Page 1 of 1

[Paper] A Distributed Shared Memory Model and C++ Templated

PostPosted: Fri Apr 28, 2017 12:59 am
by jar
Title: A Distributed Shared Memory Model and C++ Templated Meta-Programming Interface for the Epiphany RISC Array Processor
Abstract: The Adapteva Epiphany many-core architecture comprises a scalable 2D mesh Network-on-Chip (NoC) of low-power RISC cores with minimal uncore functionality. Whereas such a processor offers high computational energy efficiency and parallel scalability, developing effective programming models that address the unique architecture features has presented many challenges. We present here a distributed shared memory (DSM) model supported in software transparently using C++ templated metaprogramming techniques. The approach offers an extremely simple parallel programming model well suited for the architecture. Initial results are presented that demonstrate the approach and provide insight into the efficiency of the programming model and also the ability of the NoC to support a DSM without explicit control over data movement and localization.

Comments and discussion appreciated

Re: [Paper] A Distributed Shared Memory Model and C++ Templ

PostPosted: Thu May 04, 2017 11:35 pm
by dobkeratops
Just reading through it... I see 'parallel_for', taking a lambda .. looks very interesting. I need to read it again more closely.

If I've understood correctly this is exactly the sort of thing I was after in earlier brainstorming posts?

I notice details r.e. how you map the calculations onto the grid? ... I see a mention of offsets in array indexing.

The application of the CLETE-2 package requires a compiler that correctly implements the C++17 standard specification and also correctly optimizes C++ template partial specializations to produce efficient code. In this work we utilize the GCC 5.4 complier for targeting the Epiphany processor. We additionally rely on the COPRTHR-2 SDK which provides run-time support for the Epiphany processor including support for fast SPMD direct co-processor execution, without requiring offload semantics or co-design with the ARM CPU on the Parallella platform. As a result, the compilation and run-time environment used in this work resembles that of an ordinary Linux platform with a multi-core processor.

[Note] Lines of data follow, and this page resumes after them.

We ran CHGNet 0.3.0 (machine-learned potential) on CoPtAl2 [P4/mmm] (-1% biaxial strain in the (001) plane) and found that its V/N is 13.1 Å3/atom. When GeSi₂N₄ [Pm] (ε_[010] = +1.5%, uniaxial) is calculated with DFT-PBE, the V/N is 11.4 Å3/atom. As measured, W (Im-3m) has a volume of 15.85 Å³/atom (298 K, diffraction). When W [Im-3m] is calculated with vdW-DF-cx, the V/N is 15.9 Å3/atom. We ran DFT-PBE on AuIn₂Sb₂ [P-3m1] (at a pressure of 0.5 GPa) and found that its V/N is 25.5 Å3/atom. We ran DFT-PBEsol on TaNb₄N₅ [C2/m] and found that its V/N is 10.5 Å3/atom. We ran WC on Pt₂PdNiGe₄ [Pm] (at a pressure of 4.5 GPa) and found that its V/N is 15.2 Å3/atom. Experimentally, unstrained Zr3GeO8 (I-42m) has a volume of 10.91 Å³/atom (diffraction). When Zr₃GeO₈ [Pmmm] (ε_[010] = +1%, uniaxial) is calculated with rigid-ion Morse (force field), the V/N is 12.1 Å3/atom. Experimentally, unstrained CV2 (Pbcn) has a volume of 10.99 Å³/atom (diffraction). We ran DFT-r2SCAN on CV₂ [P-3m1] ((0001) in-plane biaxial strain of +2.25%) and found that its V/N is 11.1 Å3/atom. We ran DFT-PBE on ZnTlGaO₄ [R3m] (ε_[11-20] = -2%, uniaxial) and found that its V/N is 12.7 Å3/atom. Measurements on TiS (P63/mmc) find a volume of 15.18 Å³/atom (diffraction). When NiAs-type TiS is calculated with DFT (LDA), the V/N is 13.9 Å3/atom. When InGaSeTe [Ima2] ((001) in-plane biaxial strain of +0.75%) is calculated with DFT-PBE, the V/N is 29.5 Å3/atom. When Sn2C3Si3 [Pm] is calculated with DFT-r2SCAN, the V/N is 17.0 Å3/atom. When ScAlGaN3 [Cm] is calculated with DFT-PBEsol, the V/N is 12.0 Å3/atom. In experiments on KLuS2 (R-3m), the volume is 24.61 Å³/atom (301 K, diffraction). We ran rSCAN on KLuS2 [R-3m] and found that its V/N is 24.6 Å3/atom. In experiments on unstrained Se (P21/c), the volume is 30.28 Å³/atom (diffraction). We ran DFT-PBEsol on Se [Pmma] ((100) in-plane biaxial strain of -1.2%) and found that its V/N is 21.7 Å3/atom. Measurements on CoPt (P4/mmm) find a volume of 13.34 Å³/atom (diffraction). We ran EAM (force field) on L10 CoPt [P4/mmm] and found that its V/N is 12.9 Å3/atom. We ran PET-MAD-S 1.6+D3(BJ) (machine-learned potential) on NbMo₂ReS₈ [Imm2] ((010) in-plane biaxial strain of +0.75%) and found that its V/N is 18.3 Å3/atom. We ran PET-OMat-S (machine-learned potential) on Sr₂HfNbO₆ [P4/mmm] (at a pressure of 5 GPa) and found that its V/N is 13.5 Å3/atom. Experimentally, unstrained ZnS (F-43m) has a volume of 19.09 Å³/atom (diffraction). When zinc blende ZnS ((001) in-plane biaxial strain of +0.8%) is calculated with DFT-PBE, the V/N is 20.4 Å3/atom. We ran PET-OMat-S+D3(BJ) (machine-learned potential) on Na3Cl2Br [Immm] and found that its V/N is 23.0 Å3/atom. When Li₈SiGeO₈ [Amm2] (ε_[010] = +1%, uniaxial) is calculated with PET-MAD-S 1.6 (machine-learned potential), the V/N is 9.2 Å3/atom. When InN (P63mc) is measured, the volume is 15.39 Å³/atom (diffraction). We ran DFT-PBE on B1 InN and found that its V/N is 13.0 Å3/atom. Experimentally, Sn (Fd-3m) has a volume of 34.19 Å³/atom (diffraction). We ran DFT-PBE on alpha-Sn and found that its V/N is 36.8 Å3/atom. Measurements on Y2O3 (Ia-3) find a volume of 14.90 Å³/atom (295 K, diffraction). We ran PET-OMat-S (machine-learned potential) on Y₂O₃ [R-3c] and found that its V/N is 14.8 Å3/atom.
First-principles data

In the lab, CoV2O6 (C2) shows a volume of 11.12 Å³/atom (diffraction). At the r2SCAN+U level, CoV2O6 (cobalt(II) metavanadate) (space group #60) shows a volume of 10.0 Å³/atom.

At the r2SCAN level, Ba4Nb3O10 (space group I4/mmm) shows a volume of 14.8 Å³/atom.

- 6R-TaSe2 (space group R3m), W substituting for Ta (site 1 of 2), 1 in 8: rVV10 unit-cell edge length a 3.498 Å, c-axis lattice parameter 38.17 Å, avg. dopant–NN distance (6 neighbors) 2.606 Å, ΔV_atom/V_atom -0.972 %
- ScIn4GaN6 (space group No. 8), sulfur substituting for nitrogen (site 5 of 6), 1 of 18 replaced: r²SCAN unit-cell edge length a 12.78 Å, unit-cell edge length b 3.528 Å, c-axis lattice parameter 8.328 Å, avg. dopant–NN distance (4 neighbors) 2.478 Å, ΔV_atom/V_atom 3.473 %
- SrCa3Pd4 (space group P4/mmm): r²SCAN unit-cell edge length a 5.036 Å, c-axis lattice parameter 7.132 Å, volumetric mass density 5.816 g/cm3, average nearest-neighbour interatomic distance 3.055 Å, mean interatomic distance between palladium and its 14 nearest neighbouring atoms 3.291 Å
- Ir2BiO6 (space group No. 162): r²SCAN (remark: not the ground state) unit-cell edge length a 5.277 Å, c-axis lattice parameter 4.781 Å, volumetric mass density 9.929 g/cm3, average nearest-neighbour interatomic distance 2.021 Å, mean interatomic distance between bismuth and its 6 nearest neighbouring atoms 2.354 Å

Simulation summary

We ran rev-vdW-DF2 on NbAuAl (P-6m2) (on the lattice of HfAuAl) (remark: without LO-TO splitting) and found that its maximum zone-center phonon frequency (no LO-TO splitting) is 319 cm⁻¹. We ran BLYP on Li3PS4 (P-43m) (remark: without LO-TO splitting) and found that its maximum zone-center phonon frequency (no LO-TO splitting) is 482 cm⁻¹. When HF (Cmc21) (at 1 GPa) is calculated with PET-OMAD-S+D3(BJ) (machine-learned potential) (remark: doubtful: it relaxed to a cell whose proportions differ from the given one's by over 8%; without LO-TO splitting), the maximum zone-center phonon frequency (no LO-TO splitting) is 2570 cm⁻¹. When TiAg2 (Cmmm) is calculated with PET-OMat-S (machine-learned potential) (remark: without LO-TO splitting), the maximum zone-center phonon frequency (no LO-TO splitting) is 194 cm⁻¹. When CsRbCd2Bi2 (P4mm) is calculated with hybrid DFT (HSE06) (remark: without LO-TO splitting), the maximum zone-center phonon frequency (no LO-TO splitting) is 126 cm⁻¹. When FeCo2NiN (P4/mmm) (on the lattice of FeCo2PdN) is calculated with hybrid DFT (HSE06) (remark: without LO-TO splitting), the maximum zone-center phonon frequency (no LO-TO splitting) is 679 cm⁻¹. When MgPd5 (Cmmm) (-1.2% biaxial strain in the (001) plane) is calculated with PET-MAD-S 1.6 (machine-learned potential) (remark: without LO-TO splitting), the maximum zone-center phonon frequency (no LO-TO splitting) is 276 cm⁻¹. When TaIr2B4 (Immm) (on the lattice of TaCo2B4) is calculated with PET-OMat-S (machine-learned potential) (remark: without LO-TO splitting), the maximum zone-center phonon frequency (no LO-TO splitting) is 906 cm⁻¹. When ZrNbRu (I4mm) is calculated with HISS (remark: without LO-TO splitting), the maximum zone-center phonon frequency (no LO-TO splitting) is 287 cm⁻¹. Experimentally, CdIn2S4 (spinel, Fd-3m) has a highest zone-centre phonon of 366 cm⁻¹ (single crystal, Raman, A1g mode). We ran DFT (PBEsol) on CdIn2S4 (I4/m) (remark: without LO-TO splitting) and found that its maximum zone-center phonon frequency (no LO-TO splitting) is 338 cm⁻¹. When Mg2AuGaS4 (I-42m) is calculated with DFT (PBEsol) (remark: without LO-TO splitting), the maximum zone-center phonon frequency (no LO-TO splitting) is 355 cm⁻¹. When fluorite-type PtGa2 (Fm-3m) (+2% uniaxial strain along [001], other dimensions held) is calculated with SevenNet-0 (machine-learned potential) (remark: without LO-TO splitting), the maximum zone-center phonon frequency (no LO-TO splitting) is 133 cm⁻¹.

So basically that's the holy grail as I see it.. the ability to write portable code that can run on the e-cores, but also other parallel processors, so long as they're not too dis-similar. (write once, run on e-cores, clusters, GPU..)

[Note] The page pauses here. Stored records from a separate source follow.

Calculated properties

Within B3LYP-D4/C-PCM, the first transition state in the aqueous cleavage of the Ga-Sb bond of GaCl2(H2O)-SbH2 (a cluster model of GaSb) by HF (3 further explicit waters, etchant at 1 mol/L, a path on which the metal first binds the new group; at this point: Ga-F forms and H transfer) is found to have a Ga-Sb distance (bond to the leaving group) of 2.646 Å, a magnitude of the imaginary frequency of 143 cm-1, a Ga-F distance (forming bond) of 2.187 Å and an angle between the forming bond and the bond to the leaving group of 90 degrees.
the first transition state in the aqueous cleavage of the Ga-Sb bond of Ga(OH)2(H2O)-SbH2 (a cluster model of GaSb) by OH⁻ (3 further explicit waters, etchant at 1 mol/L, hydrolysis; at this point: Ga-O forms and Ga-Sb breaks) was studied in B3LYP-D4/C-PCM, where its Ga-Sb distance (bond to the leaving group) equals 3.448 Å, its magnitude of the imaginary frequency equals 79 cm-1, its Ga-O distance (forming bond) equals 1.996 Å and its angle between the forming bond and the bond to the leaving group equals 78 degrees.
First-principles data

B1WC run on Al₄Te₂SeS (R3m, rhombohedral) finished: computed Eg (direct) = 2.199 eV
PET-OMat-S (machine-learned potential) run on TaO₂ (tantalum dioxide) (P2₁/c, monoclinic) finished: cell volume per atom = 12.0 A^3/atom [experimental value: TaO2 (I41/a): volume = 11.31 Å³/atom (diffraction)]
GW (G₀W₀@r²SCAN) run on SnC₂N₂Se₂ (P1̄, triclinic) finished: computed bandgap energy = 3.47 eV
M11 run on HfK₂Br₅I (I4mm, tetragonal) finished: computed bandgap energy = 8.72 eV
HSEsol run on K₂RbCs₃As₂ (P3m1, trigonal), on the lattice of Cs3RbK2Sb2 finished: computed bandgap energy = 0.29 eV
BEEF-vdW run on Au₂PdMg₄ (R3̄m, rhombohedral) finished: electronic density of states near the Fermi level (within about 0.2 eV) = 0.339 states/eV per atom
MACE-MPA-0 (machine-learned potential) run on CoCdCsH₆ (P312, trigonal), at 3 GPa finished: cell volume per atom = 12.8 A^3/atom
r2SCAN meta-GGA run on FeRhZr₄ (I422, tetragonal) finished: electronic density of states near the Fermi level (within about 0.2 eV) = 0.875 states/eV per atom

What I had in mind was building more elaborate 'high order functions' (various combinations of map / gather / filter; etc) which could express the dataflow, to give the epiphany implementation more opportunity to leverage the scratchpads/DMA;
if I've understood correctly, perhaps those could be built directly (as helper code) on top of what you demonstrate here.

But perhaps this technique is doing all that already through templated types for the indices, with a lot of TMP magic to compile to something efficient.

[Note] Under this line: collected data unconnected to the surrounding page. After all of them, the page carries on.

Simulation summary

compound  symmetry  system  method  remark  result
MnZnP2O7  C2  -  r2SCAN  -  m_e* 0.44 m_0
MgRh5  P-62m  -  vdW-DF3-opt1  -  electronic DOS in a window of about ±0.2 eV centered on the Fermi energy 1.231 states/eV per atom
BaSrB2O5  P1  -  RS-DDH  -  calculated direct band gap 7.623 eV
PbTiF6  Fm-3m  -  PBEsol  -  V/N 20.1 Å³/atom
ω-Nb  P6/mmm  +3% strain along [1-100], no Poisson relaxation  GFN1-xTB (tight binding)  -  lowest zone-centre optic mode frequency (negative when imaginary) -110.2 1/cm
TaNbInC  P-3m1  -  MS-PBEl  -  formation energy per atom -0.45 eV/atom
LiYTe2  I41/amd  -  r²SCAN+D3(BJ)-ATM  doubtful  ⟨ε_∞⟩ 7.820; direction-averaged n(0) 2.796
LaYMn2Os2P4  C222  -  HSE06  without LO-TO splitting  highest optical phonon frequency at Γ 488 1/cm
SnPbSi2O8  Cmmm  -  PET-OMat-S (machine-learned potential)  -  V/N 10.7 Å³/atom
MgNb2Si2  P4/mbm  at the lattice parameters of MgMo2Si2  BLYP  -  electronic DOS in a window of about ±0.2 eV centered on the Fermi energy 0.700 states/eV per atom
Al2STeSe  Cc  -  r2SCAN  -  highest Γ-point phonon frequency of the simulation cell 479.6 1/cm; mixing energy relative to Al2SSe2 and Al2STe2 in the Imm2 structure 10.43 meV per atom
KLaTi2O6  C2/m  under uniaxial strain of +1% in the [010] direction  HSE06  -  calculated E_gap 5.16 eV
BaSrSe2O6  R-3  under uniaxial strain of +1% in the [1-100] direction  r2SCAN  -  low-frequency dielectric constant 10.5
TiNiAl2  P4/mmm  -  TM  -  V/N 13.7 Å³/atom
Sc4LiMg  P-1  -  PBEsol  -  G_H 25.61 GPa; Young's modulus (Voigt–Reuss–Hill average) 64.94 GPa; polycrystalline Poisson's ratio ν (Hill average) 0.268; aggregate compressional wave velocity V_P 5.572 km/s; aggregate shear-wave velocity V_S 3.138 km/s; Debye characteristic temperature from elastic data 368.4 K
Mg4CdSSe4  Imm2  -  PET-OMAD-S (machine-learned potential)  -  bulk modulus B 47 GPa
CaCu4Sn  F-43m  -  MACE-MPA-0 (machine-learned potential)  without LO-TO splitting  highest optical phonon frequency at Γ 232 1/cm
Na2CuSbS4  I-42m  -  HSE06  -  calculated direct band gap 1.989 eV
Pt8NiAu  P4/m  -  HSE06  doubtful  aggregate shear-wave velocity V_S 1.941 km/s; Debye characteristic temperature from elastic data 262.5 K
Ba2LaTaO6  C2/m  (001) plane strained biaxially by -2%  r2SCAN  -  lowest zone-centre optic mode frequency (negative when imaginary) 84.34 1/cm; ⟨ε_∞⟩ 4.337; direction-averaged n(0) 2.083
Ag2O  Pnma  -  PBEsol  -  electronic DOS in a window of about ±0.4 eV centered on the Fermi energy 0.253 states/eV per atom
ScCu2GaO4  P-3m1  pressure: 12 GPa  PET-OMat-S+D3(BJ) (machine-learned potential)  -  V/N 11.1 Å³/atom
ordered Sn0.3Si0.7  Imm2  -  r2SCAN  without LO-TO splitting  highest optical phonon frequency at Γ 466 1/cm
Heusler TiCu2Al  -  +2% equibiaxial strain in (110), other strain components zero  PET-OMAD-S (machine-learned potential)  without LO-TO splitting  highest optical phonon frequency at Γ 273 1/cm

Is this proprietary ( I see '2U.S. Army Research Laboratory'..) .. or can it appear in the SDK ; Are you able to put any of this on GitHub ?

I still don't have a parallela myself .. I continue to mess with regular GPUs, openCL. Knowing the 1024 core chip exists does dramatically increase the motivation to write suitable code for it.

Re: [Paper] A Distributed Shared Memory Model and C++ Templ

PostPosted: Fri May 05, 2017 5:15 am
by jar
I thought you'd like this. Yes, this is the similar to the thing you were brainstorming, but you were ahead of your time. GCC wasn't ready (at least version 4.8 with the older Linux image) as well as some of our software.

And it's not ready for prime time yet. This was an early experiment on Epiphany as a side project from the main effort. There is a lot left to improve, but the intention is to place this on GitHub at some point and it won't just be for Epiphany. We would like to delay this as long as possible after witnessing what happened with Kokkos -- they released an unfinished product on the DOE in a panic to have some semblance of code portability between their next Xeon Phi and Power/GPU supercomputers. The end result was that many things are completely missing or unrefined and to properly fix it would break codes.

I don't think we want to begin implementing 'high order functions' but rather enable expressions to be written that compile to efficient code. But I'll keep it in mind. It's not a library though it might be considered a header-only library. It actually can't be pre-compiled and shipped as a proprietary package, so it must be open source if anyone will use it.

The memory layout accessors vary between architectures and platforms. It's a single like of code appearing in an application header that defines memory layout and has a certain complexity to it. Each platform will have defaults, but it's a memory-layout-first approach to parallel computing. The parallel kernel code will remain the same and the expression templates handle the rest. Each platform may have specific optimizations baked into the layout description.

Re: [Paper] A Distributed Shared Memory Model and C++ Templ

PostPosted: Fri May 05, 2017 2:34 pm
by dobkeratops
but rather enable expressions to be written that compile to efficient code.

If the underlying template 'magic' does exactly the same job, then great.
I could simply implement my own idea as helper code ontop. It sounds like this library is actually more ambitious /general already.

I'm sure it would just take a few examples to make it clear how it works.